Remember that SNL skit Church Chat with the Church Lady? Well, they have the same thing here. It's calle Monk Chat. I sat and chatted with this monk for a little bit (he doesn't drink banana milkshakes, but he does eat beef curry). Chiang Mai is filled with young monks studying. I guess, since we don't really have a monk culture in the states, I thought that monks were these venerated people who never mixed with common folk or commonplace activity. Not true. They drink Starbucks, wear sports sandals and use the Internet. In fact I stopped into the Internet cafe at a monastary this morning and was sitting next to monk who was surfing the net for cell phones.
I feed an elephant cucumbers.
These threaded jasmine garlands are for sale everywhere. They smell and look beautiful. I have taken to buying one whereever I am staying for my room - it makes the room smell nice and also brightens the sometimes perfunctory $5 guest house rooms. (I am really starting to sound like a travel guide huh.)
I am getting closer to the white elephant....
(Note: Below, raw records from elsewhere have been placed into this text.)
though it may well not last. On Mo(110) no rate is given for the layer's loss by H₂. On SiO₂ the inhibitor would react in about 10^2.5 s, so a longer dose or a slightly lower barrier would leave some of it. By r²SCAN+rVV10, on Mo(110) the precursor binds by 3.7 eV and stays, and is assumed to be taken up at every collision, which is an upper limit, as any barrier on its way in is left out. On Mo(110) the inhibitors move aside by up to 1.8 Å, with no barrier calculated for that, so the layer may block more than this. On SiO₂ the precursor is taken up by reacting (Mo(CO)₆ → Mo(CO)₅* + CO), at about 10^-5 s⁻¹. Its calculated uptake is at least tenfold faster on Mo(110) by all 3 methods. Mo(110) carries a layer of C₂H₅O from EtOH, held by O–Mo bonds (EtOH → C₂H₅O* + ½ H₂). Of its binding on Mo(110): It counts as whole here, but has taken so much charge from the surface that it has all but reacted. The search met a form of the layer that lies 0.16 eV below the one that it was given, and its energies count from that. The search moved inhibitors by up to 1.8 Å across the face, and the energies include that. No barrier to those moves was calculated, so the layer may block more than this shows.", "r²SCAN+rVV10": 8.8, "rev-vdW-DF2": 10.3, "optB88-vdW": 6.6}, {"member": "EtSH [ethanethiol]", "note": "By r²SCAN+rVV10, on Mo(110) the inhibitor thins or decomposes, and on SiO₂ it reacts too slowly to stay. On Mo(110) heat breaks up a better-held molecule of the layer in very roughly 10^-8 s (C₂H₅S* → C₂H₅* + S*, +0.1 eV), though its fragments may rejoin. What that leaves can differ from the calculated gap. By r²SCAN+rVV10, on Mo(110) the precursor's uptake isn't known here. On SiO₂ the precursor is taken up by reacting (Mo(CO)₆ → Mo(CO)₅* + CO), at about 10^-5 s⁻¹."}, {"member": "Et₂S [diethyl sulfide]", "note": "By r²SCAN+rVV10, on Mo(110) the inhibitor thins or decomposes, and on SiO₂ it doesn't stay. On Mo(110) heat breaks up a better-held molecule of the layer in very roughly 10^-8 s (C₂H₅S* → C₂H₅* + S*, -0.5 eV), though its fragments may rejoin. What that leaves can differ from the calculated gap. By r²SCAN+rVV10, on Mo(110) the precursor's uptake isn't known here. On SiO₂ the precursor is taken up by reacting (Mo(CO)₆ → Mo(CO)₅* + CO), at about 10^-5 s⁻¹."}, {"member": "HCOOH [formic acid]", "note": "By r²SCAN+rVV10, on Mo(110) the inhibitor stays, and on SiO₂ it stays but may not fill its layer. On Mo(110) heat removes a better-held molecule of the layer in very roughly 10^1 s (CHO₂* → H* + CO₂, +2.0 eV). What that leaves can differ from the calculated gap. On Mo(110) the layer's form comes from scission of its O–H bond, but a lone molecule mostly reacts by scission of one of its C–H bonds, from which no way to that form was calculated. On Mo(110) no rate is given for the layer's loss by H₂. On SiO₂ the full layer's free energy is about 0.7 eV a cell above that of 2 of its 6 molecules, with its by-product at 0.1 Pa, so it may not fill. On SiO₂ no rate is given for the layer's loss by heat or H₂. By rev-vdW-DF2, on Mo(110) it thins or decomposes. By r²SCAN+rVV10, on Mo(110) the precursor is taken up by reacting ([CHO₂]* + Mo(CO)₆ → [CHO₂]Mo(CO)₅* + CO, where the inhibitor's group is in square brackets), at about 10^-9 s⁻¹. On SiO₂ the precursor is taken up by reacting ([CHO₂]* + Mo(CO)₆ → [CHO₂]Mo(CO)₅* + CO, where the inhibitor's group is in square brackets), at very roughly 10^-7 s⁻¹. On SiO₂ the top is no saddle, so the rate is rough. Its calculated uptake is at least tenfold faster on SiO₂ by r²SCAN+rVV10 and optB88-vdW. It's under 10^-4 s⁻¹ on both by r²SCAN+rVV10 and optB88-vdW. Mo(110) carries a layer of CHO₂ from HCOOH, held by O–Mo and C–Mo bonds (HCOOH → CHO₂* + ½ H₂). SiO₂ carries a layer of CHO₂ from HCOOH, held by O–Si bonds, in place of some of the face's OH (HCOOH + OH* → CHO₂* + H₂O). Of its reaction on SiO₂: Its top is no saddle, but a structure with a sum of its reacting bonds' lengths held where DFT's own scan along that was highest, so it's rough.", "r²SCAN+rVV10": -2.1, "optB88-vdW": -5.1}, {"member": "Hacac [acetylacetone (enol)]", "note": "By r²SCAN+rVV10, on Mo(110) the inhibitor stays unless it decomposes, and on SiO₂ it doesn't stay. On Mo(110) the layer's form comes from scission of its O–H bond, but a lone molecule mostly reacts by scission of one of its C–H bonds, from which no way to that form was calculated. On Mo(110) no rate is given for the layer's loss by heat. On SiO₂ the inhibitor would react in about 10^3.6 s, so a longer dose or a slightly lower barrier would leave some of it. By r²SCAN+rVV10, on Mo(110) the precursor is taken up by reacting ([C₅H₇O₂]* + Mo(CO)₆ → [C₅H₇O₂]Mo(CO)₅* + CO, where the inhibitor's group is in square brackets), at very roughly 10^4 s⁻¹. On Mo(110) the top is that of squeezing in between the inhibitors, and is no saddle, so the rate is rough. On SiO₂ the precursor is taken up by reacting (Mo(CO)₆ → Mo(CO)₅* + CO), at about 10^-5 s⁻¹. Its calculated uptake is at least tenfold faster on Mo(110) by all 3 methods. Mo(110) carries a layer of C₅H₇O₂ from Hacac, held by C–Mo and O–Mo bonds (Hacac → C₅H₇O₂* + ½ H₂). Of its reaction on Mo(110): Its top is no saddle, but a structure with the whole precursor held where its way in between the inhibitors was hardest in the learned potential, so it's rough. Other bonds changed too, or an inhibitor was pushed up, and the energies include that.", "r²SCAN+rVV10": 8.8, "rev-vdW-DF2": 8.2, "optB88-vdW": 6.1}, {"member": "HexSH [hexanethiol]", "note": "By r²SCAN+rVV10, on Mo(110) the inhibitor thins or decomposes, and on SiO₂ it reacts too slowly to stay. On Mo(110) heat removes a better-held molecule of the layer in about 10^-7 s (C₆H₁₃* → C₆H₁₂ + H*, +1.4 eV), which may only thin it, as it's crowded. What that leaves can differ from the calculated gap. On Mo(110) H₂ removes a better-held molecule of the layer in about 10^-2 s (C₆H₁₃* + H₂ → C₆H₁₄ + H*, -0.1 eV), which may only thin it, as it's crowded. What that leaves can differ from the calculated gap. On Mo(110) the layer is of what a lone molecule went on to become (HexSH → C₆H₁₃* + S* + ½ H₂) after scission of its C–S bond, which might not happen in a crowd. On Mo(110) the layer's form comes from scission of its C–S bond, but a lone molecule mostly reacts by scission of its S–H bond, from which no way to that form was calculated. By r²SCAN+rVV10, on Mo(110) the precursor's uptake isn't known here. On SiO₂ the precursor is taken up by reacting (Mo(CO)₆ → Mo(CO)₅* + CO), at about 10^-5 s⁻¹."}, {"member": "Hhfac [hexafluoroacetylacetone (enol)]", "note": "By r²SCAN+rVV10, on Mo(110) the inhibitor stays unless it decomposes, and on SiO₂ it reacts too slowly to stay. On Mo(110) the layer's form comes from scission of its O–H bond, but a lone molecule mostly reacts by scission of one of its C–H bonds, from which no way to that form was calculated. On Mo(110) no rate is given for the layer's loss by heat. On SiO₂ the inhibitor would react in about 10^4.7 s, so a longer dose or a slightly lower barrier would leave some of it. By r²SCAN+rVV10, on Mo(110) the precursor is taken up by reacting (Mo(CO)₆ → Mo(CO)₅* + CO*), at very roughly 10^4 s⁻¹. On Mo(110) the top is that of squeezing in between the inhibitors, and is no saddle, so the rate is rough. On SiO₂ the precursor is taken up by reacting (Mo(CO)₆ → Mo(CO)₅* + CO), at about 10^-5 s⁻¹. Its calculated uptake is at least tenfold faster on Mo(110) by all 3 methods. Mo(110) carries a layer of C₅HO₂F₆ from Hhfac, held by C–Mo, O–Mo and F–Mo bonds (Hhfac → C₅HO₂F₆* + ½ H₂). Of its reaction on Mo(110): Its top is no saddle, but a structure with the whole precursor held where its way in between the inhibitors was hardest in the learned potential, so it's rough.", "r²SCAN+rVV10": 8.8, "rev-vdW-DF2": 6.7, "optB88-vdW": 5.7}, {"member": "Hthd [2,2,6,6-tetramethyl-3,5-heptanedione (enol)]", "note": "By r²SCAN+rVV10, on Mo(110) the inhibitor stays unless it decomposes, and on SiO₂ it stays but may not fill its layer. On Mo(110) one more molecule would still lower the free energy, by about 1.0 eV, so a real layer is probably denser, and may block better. On Mo(110) no rate is given for the layer's loss by heat or H₂. On SiO₂ the full layer's free energy is about 0.3 eV a cell above that of 1 of its 2 molecules, with its by-product at 0.1 Pa, so it may not fill. By rev-vdW-DF2, 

their complex. Reaching the triplet product needs a change of spin, and a saddle in that spin may lie lower. In enthalpy the saddle lies below the separate products, so parting those takes more than this barrier.", "ωB97M-V": 215.1, "PBE0-D3(BJ)": 205.3, "r²SCAN-D4": 199.2, "ωB97M(2)": 214.7, "CCSD(T)": 212.1}, {"member": "PH2(NEt2) (X = NEt2, diethylamido)", "note": "The saddle is a singlet, and leads to products of that spin or to their complex. Reaching the triplet product needs a change of spin, and a saddle in that spin may lie lower.", "ωB97M-V": 213.1, "PBE0-D3(BJ)": 203.3, "r²SCAN-D4": 197.2, "ωB97M(2)": 212.3, "CCSD(T)": 209.8}, {"member": "PH2(NiPr2) (X = NiPr2, diisopropylamido)", "note": "The saddle is a singlet, and leads to products of that spin or to their complex. Reaching the triplet product needs a change of spin, and a saddle in that spin may lie lower.", "ωB97M-V": 215.0, "PBE0-D3(BJ)": 206.0, "r²SCAN-D4": 198.5, "ωB97M(2)": 213.1, "CCSD(T)": 210.3}, {"member": "PH2(hmds) (X = hmds, bis(trimethylsilyl)amido)", "note": "The saddle is a singlet, and leads to products of that spin or to their complex. Reaching the triplet product needs a change of spin, and a saddle in that spin may lie lower.", "ωB97M-V": 228.2, "PBE0-D3(BJ)": 218.9, "r²SCAN-D4": 212.8, "ωB97M(2)": 227.2, "CCSD(T)": 225.0}, {"member": "PH2(OH) (X = OH, hydroxo)", "note": "The saddle is a singlet, and leads to products of that spin or to their complex. Reaching the triplet product needs a change of spin, and a saddle in that spin may lie lower.", "ωB97M-V": 270.6, "PBE0-D3(BJ)": 265.0, "r²SCAN-D4": 260.6, "ωB97M(2)": 273.2, "CCSD(T)": 271.8}, {"member": "PH2(OMe) (X = OMe, methoxo)", "note": "The saddle is a singlet, and leads to products of that spin or to their complex. Reaching the triplet product needs a change of spin, and a saddle in that spin may lie lower.", "ωB97M-V": 266.4, "PBE0-D3(BJ)": 260.2, "r²SCAN-D4": 254.7, "ωB97M(2)": 267.4, "CCSD(T)": 265.9}, {"member": "PH2(OEt) (X = OEt, ethoxo)", "note": "The saddle is a singlet, and leads to products of that spin or to their complex. Reaching the triplet product needs a change of spin, and a saddle in that spin may lie lower.", "ωB97M-V": 266.1, "PBE0-D3(BJ)": 259.7, "r²SCAN-D4": 254.2, "ωB97M(2)": 266.8, "CCSD(T)": 265.3}, {"member": "PH2(OiPr) (X = OiPr, isopropoxo)", "note": "The saddle is a singlet, and leads to products of that spin or to their complex. Reaching the triplet product needs a change of spin, and a saddle in that spin may lie lower.", "ωB97M-V": 260.7, "PBE0-D3(BJ)": 254.7, "r²SCAN-D4": 249.4, "ωB97M(2)": 262.0, "CCSD(T)": 261.2}, {"member": "PH2(OtBu) (X = OtBu, tert-butoxo)", "note": "The saddle is a singlet, and leads to products of that spin or to their complex. Reaching the triplet product needs a change of spin, and a saddle in that spin may lie lower.", "ωB97M-V": 258.6, "PBE0-D3(BJ)": 251.6, "r²SCAN-D4": 245.5, "ωB97M(2)": 258.7, "CCSD(T)": 257.6}, {"member": "PH2(OSiMe3) (X = OSiMe3, trimethylsiloxo)", "note": "The saddle is a singlet, and leads to products of that spin or to their complex. Reaching the triplet product needs a change of spin, and a saddle in that spin may lie lower.", "ωB97M-V": 270.3, "PBE0-D3(BJ)": 264.0, "r²SCAN-D4": 259.7, "ωB97M(2)": 271.4, "CCSD(T)": 271.2}, {"member": "PH2(SH) (X = SH, sulfanyl)", "note": "The saddle is a singlet, and leads to products of that spin or to their complex. Reaching the triplet product needs a change of spin, and a saddle in that spin may lie lower.", "ωB97M-V": 243.2, "PBE0-D3(BJ)": 237.2, "r²SCAN-D4": 235.8, "ωB97M(2)": 246.3, "CCSD(T)": 242.5}, {"member": "PH2(SMe) (X = SMe, methanethiolato)", "note": "The saddle is a singlet, and leads to products of that spin or to their complex. Reaching the triplet product needs a change of spin, and a saddle in that spin may lie lower. In enthalpy the saddle lies below the separate products, so parting those takes more than this barrier.", "ωB97M-V": 224.8, "PBE0-D3(BJ)": 214.5, "r²SCAN-D4": 210.8, "ωB97M(2)": 226.5, "CCSD(T)": 222.3}], "agreement": {"margin": 4.0, "all methods": {"on_each_member's_sign": {"agree": 26, "disagree": 0}, "on_each_pair's_order": {"agree": 270, "disagree": 9, "too_close_to_tell": 46}}, "PBE0-D3(BJ) against ωB97M-V": {"on_each_member's_sign": {"agree": 26, "disagree": 0}, "on_each_pair's_order": {"agree": 280, "disagree": 7, "too_close_to_tell": 38}, "mean_difference": -7.82, "mean_absolute_difference_as_percent_of_the_mean_size": 3.3, "mean_absolute_difference_in_changes_between_members_as_percent_of_their_mean_size": 21.6}, "r²SCAN-D4 against ωB97M-V": {"on_each_member's_sign": {"agree": 26, "disagree": 0}, "on_each_pair's_order": {"agree": 276, "disagree": 9, "too_close_to_tell": 40}, "mean_difference": -13.3, "mean_absolute_difference_as_percent_of_the_mean_size": 5.3, "mean_absolute_difference_in_changes_between_members_as_percent_of_their_mean_size": 27.6}, 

"Co52–Br68, Co53–Mo65, Co54–Mo65, Co54–O67, Co56–Br69, Co57–Br69, Co58–Mo65 and Co58–O66 formed"}, {"state": "the saddle", "is": "a saddle", "energy_eV": -3.04, "lengths_Å": {"Mo65–Br68": 3.02, "Br68–Co49": 2.54}, "imaginary_wavenumber_per_cm": 37, "bonded_neighbours_Å": {"Co49": "9 Co at 2.40 to 2.49, Br68 2.54", "Mo65": "O66 1.77, O67 1.78, Co53 2.35, Co58 2.57, Co54 2.58, Br69 2.72, Br68 3.02", "Br68": "Co52 2.51, Co49 2.54, Mo65 3.02"}, "bader_charges_e": {"Co49": 0.13, "Mo65": 1.65, "Br68": -0.51, "sum over the atoms from the gas": -1.23}, "moments_muB": {"cell": 114.85, "Co49": 1.82, "Mo65": -0.29, "Br68": 0.07}, "work_function_eV": 4.87, "dipole_e_Å": 0.13, "other_bonds_since_the_reactants": "Co52–Br68, Co53–Mo65, Co54–Mo65, Co54–O67, Co56–Br69, Co57–Br69, Co58–Mo65 and Co58–O66 formed"}, {"state": "the path's end", "is": "a minimum", "energy_eV": -3.26, "lengths_Å": {"Mo65–Br68": 3.76, "Br68–Co49": 2.52}, "bonded_neighbours_Å": {"Co49": "9 Co at 2.41 to 2.53, Br68 2.52", "Mo65": "O67 1.76, O66 1.76, Co53 2.40, Co58 2.59, Co54 2.66, Br69 2.42", "Br68": "Co64 2.42, Co52 2.51, Co49 2.52"}, "bader_charges_e": {"Co49": 0.14, "Mo65": 1.78, "Br68": -0.45, "sum over the atoms from the gas": -1.0}, "moments_muB": {"cell": 114.63, "Co49": 1.84, "Mo65": -0.24, "Br68": 0.09}, "work_function_eV": 5.24, "dipole_e_Å": -0.04, "other_bonds_since_the_reactants": "Co52–Br68, Co53–Mo65, Co54–Mo65, Co54–O67, Co58–Mo65, Co58–O66 and Co64–Br68 formed"}, {"state": "the settled product", "bonded_neighbours_Å": {"Co49": "O67 2.00, 9 Co at 2.43 to 2.64, Mo65 2.79", "Mo65": "O67 1.76, O66 1.86, Co53 2.28, Co54 2.63, Co49 2.79, Co58 2.86, Br69 2.42", "Br68": "Co63 2.45, Co64 2.48, Co52 2.52"}, "bader_charges_e": {"Co49": 0.27, "Mo65": 1.71, "Br68": -0.44}, "moments_muB": {"cell": 114.73, "Co49": 1.86, "Mo65": -0.33, "Br68": 0.09}, "work_function_eV": 5.08, "dipole_e_Å": 0.03}], "vibrations_at_its_top": {"method": "r²SCAN+rVV10, harmonic, with imaginary wavenumbers written as negative", "moving_atoms": "Br2MoO2", "zero_point_energy_less_the_reactants_eV": -0.01, "wavenumbers_per_cm": [796, 761, 355, 312, 283, 209, 171, 158, 139, 103, 80, 78, 60, 57, -24]}, "positions_Å": {"the saddle": "Co49 1.21 0.70 12.04; Co52 2.48 -1.42 12.02; Co53 3.70 0.71 11.84; Co54 2.38 2.88 12.20; Co56 4.91 -1.41 12.05; Co57 6.17 0.67 12.06; Co58 4.98 2.89 12.16; Mo65 3.72 1.62 14.00; O66 5.08 2.74 14.11; O67 2.26 2.63 14.13; Br68 1.62 -0.55 14.21; Br69 5.43 -0.47 14.37", "the settled product": "Co49 1.21 0.80 12.29; Co52 2.47 -1.41 12.03; Co53 3.74 0.63 11.96; Co54 2.44 2.90 11.91; Co58 4.94 2.84 12.04; Co59 3.66 5.00 12.12; Co63 1.25 -3.55 12.03; Co64 -0.02 -1.40 12.03; Mo65 3.29 1.56 14.00; O66 3.61 3.34 13.56; O67 1.58 1.21 14.21; Br68 1.17 -2.18 14.05; Br69 4.85 0.62 15.59"}}, {"sort": "scission of its Mo–O bond", "equation": "MoO₂Br₂ → MoOBr₂* + O*", "outcome": "DFT joined no sound path from the reactants to the product. Nor did it find a saddle near the proposed top. The product has a lower form, which a learned potential found and DFT relaxed, and the way to it wasn't calculated. The reaction energy is that form's.", "doubts": ["Some of these results are doubtful; see the notes after them."], "values": [{"quantity": "barrier, from the bound molecule to the constrained top", "eV": {"r²SCAN+rVV10": 0.73, "optB88-vdW": 0.59, "rev-vdW-DF2": 0.63, "RPBE": 0.73}}, {"quantity": "energy of the constrained top, from the reactants apart", "eV": {"r²SCAN+rVV10": -2.38, "optB88-vdW": -1.95, "rev-vdW-DF2": -1.94, "RPBE": 0.05}}, {"quantity": "reaction energy with all the products on the surface, from the reactants apart", "eV": {"r²SCAN+rVV10": -2.5, "optB88-vdW": -2.06, "rev-vdW-DF2": -2.06, "RPBE": -0.3}}], "states": [{"state": "the constrained top", "lengths_Å": {"Mo65–O67": 2.51, "Mo65–Co52": 2.46, "O67–Co64": 1.9}, "bonded_neighbours_Å": {"Co52": "O67 1.90, 9 Co at 2.33 to 2.60, Mo65 2.46", "Co64": "O67 1.90, 9 Co at 2.43 to 2.54", "Mo65": "O66 1.74, O67 2.51, Co56 2.43, Co52 2.46, Co51 2.63, Co53 3.05, Br69 2.61, Br68 2.62", "O67": "Co52 1.90, Co64 1.90, Co63 1.92, Mo65 2.51"}, "bader_charges_e": {"Co52": 0.15, "Co64": 0.26, "Mo65": 1.4, "O67": -1.06}, "moments_muB": {"cell": 116.32, "Co52": 1.7, "Co64": 1.89, "Mo65": 0.32, "O67": 0.19}, "work_function_eV": 4.79, "dipole_e_Å": 0.17}, {"state": "the settled product", "bonded_neighbours_Å": {"Co54": "O67 1.87, 9 Co at 2.40 to 2.55", "Mo65": "O66 1.67, Co55 2.34, Co60 2.83, Co56 2.84, Co51 2.86, Br69 2.57, Br68 2.58", "O67": "Co53 1.85, Co49 1.85, Co54 1.87"}, "bader_charges_e": {"Co54": 0.31, "Mo65": 1.44, "O67": -1.02}, "moments_muB": {"cell": 115.01, "Co54": 1.9, "Mo65": -0.51, "O67": 0.24}, "work_function_eV": 4.93, "dipole_e_Å": 0.11}], "notes_on_the_results": {"doubts": ["Its top is no saddle, but a structure on the way that stands in for one, so it's rough."]}}], "rates": {"about": "Rates are by transition-state theory, from each named method's energies on r²SCAN+rVV10's structures, with a value for each temperature. The spread is the range of the methods' logarithms. rev-vdW-DF2 and optB88-vdW are close kin, so their agreement shows little. Gases are ideal, with their translation, rigid rotation, symmetry number and spin. Calculated vibrations are r²SCAN+rVV10's harmonic ones, of the whole molecule and of the surface's light atoms that it engages. A small imaginary one counts as real, and any under 50 cm⁻¹ is raised to that. Estimated vibrations come from a rule of ours, which turns a gas's rigid motions into soft vibrations and is fitted to calculated ones, so their prefactors are only typical ones. On 919 calculated states, most of them outside that fit, it misses the free energy's thermal part by 12% on average (about 13-fold in a rate at 280 °C), and by far more with bulky ligands, so it's shifted to match a like calculated state where there is one. Every site is taken to cover 0.2 nm², to match the calculated one, to ignore its neighbours and to trap each molecule that strikes it while it's empty. Desorption follows from that by detailed balance. “At once” marks a constant over kT/h, about 10¹³ s⁻¹, where this theory fails and no spread is given. A reaction's rate is how fast an unreacted site is converted for good, if that were its only reaction. A product can fall back until its by-product leaves, or until a further step uses it up, which is assumed to take a second. Only the time that a site spends unreacted is counted, so a rate can exceed that step's. The rate includes the wait for a molecule, so it can't exceed the collisions, and methods that all reach that limit may still differ on the barrier. Tunnelling, other conformers and a weakly bound molecule's free gliding are left out, so the spread isn't the whole error. These are single steps on an ideal face, and not rates of growth.", "celsius": [150, 250, 350, 450], "gas_pressure_Pa": 10, "log10_collisions_with_a_site_per_second": [4.2, 4.1, 4.1, 4.1], "the_whole_molecule": {"vibrations": "calculated", "entropy_of_adsorption_J_per_mol_K_at_250_C_and_1_bar": -182, "desorption": {"log10_prefactor_per_second_at_250_C": 17.4, "arrhenius_activation_energy_eV_at_250_C": {"r²SCAN+rVV10": 3.02, "rev-vdW-DF2": 2.48, "optB88-vdW": 2.45}, "log10_rate_constant_per_second": {"r²SCAN+rVV10": [-18.6, -11.7, -7.0, -3.7], "rev-vdW-DF2": [-12.2, -6.5, -2.7, 0.1], "optB88-vdW": [-11.8, -6.2, -2.4, 0.3], "spread": [6.8, 5.5, 4.6, 4.0]}}, "log10_share_of_sites_taken_if_it_did_not_react": {"r²SCAN+rVV10": [0.0, 0.0, 0.0, 0.0], "rev-vdW-DF2": [0.0, 0.0, 0.0, 0.0], "optB88-vdW": [0.0, 0.0, 0.0, 0.0], "spread": [0.0, 0.0, 0.0, 0.0]}}, "reactions": [{"equation":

If I had one word to describe Thailand so far it would be pleasant. Everything here is highly pleasing, unoffensive (that's reserved for bad farang BO) and just nice. I don't know how else to put it. For example as I was walking here to this Internet cafe, a middle school got out. The street outside was lined with food stalls selling the hugest assortment of little bags of cookies or colored rice ball sweets, small bowls of noodles, shaved ice with color and cups of fresh strawberries. So pleasant! Or the music, which at first was a little chessy to my alt-indiefied ears, but now I crave it. Ahhhhh. In with the good out with the bad. Or the word "kaw" - which I don't really know what it means, but they tack it on to a lot of things and for a one syllable word, it gets a lot of mileage. Sawadee kaaaaaaaawwwwwwwwww. Hello laaaaaaaady.
Today I took a songtao [because the language is tonal, English spellings are largely phonetic. Lucky me] up to this Wat overlooking the city (which was obscured by a thick layer of smog). I almost lost my cookies as there was about 67 hairpin turns and I was in the back of an open-aired truck choking on the exhaust. But once there it was quite ... pleasant! After that I came back, picked up my laundry, wept openly at lunch while I finished "Atonement" by Ian McEwan and then went to shower and rest.
One thing that they often say in yoga or any of the mind/body pursuits, is to "deepen your practice." Well in the spirit of deepening my general practice of backpacking, I am leaving Chiang Mai tomorrow to head out north 4 hours to another city called Pai, which is supposed to be pretty laid back. The pollution here is a bit yucky so I am going back to the country side, where I have a bunglalow reserved for 300 bht ($7.50) a night. From there I can go to elephant reserves and also hot springs. So, if I am offline I am enjoying the pleasantness of Pai.